Tuesday, September 2, 2008

Local Red Cross volunteer deploys to Louisiana


Spirits are high in an evacuation shelter three hours northwest of Baton Rouge, La., where more than 650 people are waiting out Hurricane Gustav.

Swirls of wind and rain keep kids from spending too much time playing outside on the campus of Northwestern State University, but the Red Cross shelter has escaped any serious weather effects.
People set up shop on cots and settled in shortly after arriving several days ago. Now many remain glued to news updates about the hurricane on a constantly illuminated television, taking brief breaks to chow down on food from a university cafeteria.
That’s the eyewitness account from Santa Barbara’s Ally LeClair, a 23-year-old who deployed to the shelter as a Red Cross volunteer.
“People seem very hopeful that they’re going to be able to go home really soon,” she said.
Many of those staying at the gymnasium-turned-village in Natchitoches, La., are from New Orleans.

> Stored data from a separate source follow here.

ML estimates for known or invented materials.

When the (110) facet of Ga9Zn2Ba3 (space group Immm) is calculated with ML-r²SCAN, the surface formation energy is 0.65 J/m^2.
We ran an ML model of a dielectric-dependent hybrid + SOC on NaSbO3/KTaO3, coherently strained to (001)-oriented KTaO3 (remark: this method failed a lab check) and found that its valence band offset (first layer relative to the second layer) is -0.33 eV.
When Zr on Y's site in YF3 (space group Pm-3m) is calculated with ML-r2SCAN with HSE06 band edges (remark: further charges may be stable), the trap level E_t − E_v (0/1+) is 7.51 eV.
We ran ML-r2SCAN+rVV10 on bilayer CuGa3NH4I (remark: this method failed a lab check) and found that its work of separation W_sep is 0.286 J/m^2.
We ran ML-r²SCAN on a single manganese impurity atom in Zr (space group Im-3m) and found that its solution energy relative to the elemental solute is 0.24 eV.
We ran ML-r²SCAN on Ag3MgPd4Sr2 (space group P-4m2) and found that its bare plasma frequency ω_pl is 4.22 eV.
We ran ML-r2SCAN+rVV10 with HSE06 band edges on O on As's site in As2Se3 (space group P21/c) (remark: further charges may be stable) and found that its trap level E_t − E_v (0/1+) is 0.68 eV.
When a HfB2(11-20)/SiO2(100) (P41212) stack is calculated with ML-r2SCAN+rVV10 with HSE06 band edges (remark: this method failed a lab check), the electron barrier height is 3.02 eV.
We ran ML-HSE06 + SOC on Mg0.375Hg0.625Te/Hg0.3125Zn0.375Cd0.3125Te, coherently strained to (001)-oriented CdTe (remark: this method failed a lab check) and found that its conduction band offset (second layer relative to the first layer) is 0.13 eV.
When Ir_Te in Zn2CdMg2Te5 (space group C2) is calculated with an ML model of the study of a defect (r2SCAN+rVV10, against HSE06's band edges, with one trapped carrier's self-interaction removed) (remark: further charges may be stable), the defect formation energy (DFE) with E_F at the center of the band gap, under defect-favoring growth conditions is 2.79 eV.
We ran ML-r²SCAN on AgNb3N (space group Pnma) and found that its K_0 is 200 GPa.
We ran ML-r²SCAN on SnPd6Sr2 (space group C2/m) and found that its G is 30.6 GPa.
When CuNbTa3Se4S4 (space group P-6m2) is calculated with ML-r²SCAN, the G is 29.3 GPa.
We ran ML-r2SCAN, quasi-harmonic to first order on HfAl2BaO6 (space group Pm) and found that its average linear CTE at 300 K (r2SCAN) is 7.6 10⁻⁶/K.
We ran ML-HSE06 + SOC on In0.125Ga0.875Sb/GaAs0.25Sb0.75 on GaSb(001) (remark: this method failed a lab check) and found that its conduction band offset (second layer relative to the first layer) is -0.21 eV.
When the (111) facet of BeVZr2 (space group P4/mmm) is calculated with ML-RPBE, the RPBE-calculated adsorption energy E_ads for OH is -2.02 eV.
When interstitial Mg in K6Mg3Si13Ge2 (space group P-43m) is calculated with ML-r2SCAN with HSE06 band edges (remark: further charges may be stable), the trap level E_t − E_v (0/1+) is 1.08 eV.
When C8H20I4N2O2Pb (space group C2/c) is calculated with ML-r2SCAN+rVV10, the hole effective mass m_p* is 0.69 m₀.
We ran ML-r²SCAN on the Pu–V exchange defect in PbPtV4Pu2O16 (space group P-3) (charge: 0) and found that its swap energy ΔE_swap for two nearby atoms is 2.39 eV.
When the (130) facet of IrMg3O5 (space group Pmn21) is calculated with ML-r²SCAN, the WF is 4.43 eV.
We ran ML-r2SCAN+rVV10 on amorphous Si64B36 oxynitride with 52% N (remark: a learned potential made the glass) and found that its Young's modulus is 128 GPa.
We ran ML-r²SCAN on a dilute Mn solute in Sn (space group Fd-3m) and found that its solution energy relative to the elemental solute is 1.18 eV.
We ran ML-r2SCAN+rVV10 on the (10-1) facet of Tl2S3 (space group C2/c) and found that its ionisation energy is 4.69 eV.
We ran ML-r²SCAN on amorphous (ZnO)0.47(GeO2)0.28(SiO2)0.25 (remark: a learned potential made the glass) and found that its DC dielectric constant is 8.6.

They are cheerful that the levees critical to the city’s existence appear to be holding off the storm surge from a weakened Gustav.
The storm — tagged as a Category 4 hurricane a few days ago but dropped to a Category 2 as it hit the Louisiana coastline yesterday morning — had drawn early comparisons Hurricane Katrina, which ravaged New Orleans and surrounding areas in 2005, according to Reuters news accounts.

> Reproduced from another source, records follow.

# ML estimates for real and hypothetical materials

YSiIn [P-62m]
functional: ML-DFT (r2SCAN)
remark: without LO-TO splitting
highest zone-center phonon: 316 cm-1

tetragonal NaKBeF4 [No. 82]
functional: ML-DFT (r2SCAN)
remark: without LO-TO splitting
highest zone-center phonon: 766 cm-1

monoclinic Fe3Ga7O14 [No. 9]
functional: ML-r2SCAN+U
remark: without LO-TO splitting
highest zone-center phonon: 737 cm-1

tetragonal Li2CaV4O12 [No. 125]
functional: ML-DFT (r2SCAN)
remark: without LO-TO splitting
highest zone-center phonon: 1004 cm-1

But LeClair said the past is not a frequent topic of conversation among evacuees.
“There hasn’t been as much talk about Katrina, at least not as much as I had been expecting,” she said. “People mention it, that they did this with Katrina, but it doesn’t seem that people are spending a lot of time thinking about it.”
LeClair helped check evacuees into the shelter and got a chance to speak with many of them. Having only stayed on cots for a few nights now, they appear content with their temporary lodgings, she said.
“Hopefully that’s where it stays and we can get them back home soon,” LeClair said.
Close to 2 million people fled the Gulf Coast as Gustav neared, according to Reuters reports. As one of the first stops north of Baton Rouge, the shelter at Northwestern State University filled quickly, LeClair said.
After helping to register all of the evacuees, she has spent her time making sure they are comfortable and in good spirits.
“We haven’t had any real problems here,” she said. “We’re like a little town. People have been very good about following the rules.”
Although she is on her first deployment as a Red Cross volunteer, the 23-year-old visited the Gulf Coast last year, helping with rebuilding efforts in New Orleans following the devastation of Katrina, described as the costliest hurricane in U.S. history by a Reuters report.
“Obviously there is a lot to be done,” LeClair said. “But people are very hopeful and they are very excited about the rebuilding of their city.”
When evacuees will get a chance to survey the damage from Gustav, which hit about 70 miles southwest of New Orleans, and return to rebuilding efforts, however, remains unclear.
Once Gustav moves through the area, LeClair said she should know more about when the shelter should start to empty.
“My parents are asking me the same thing,” she said. “I would bet tomorrow and the next day we’ll have a clear idea."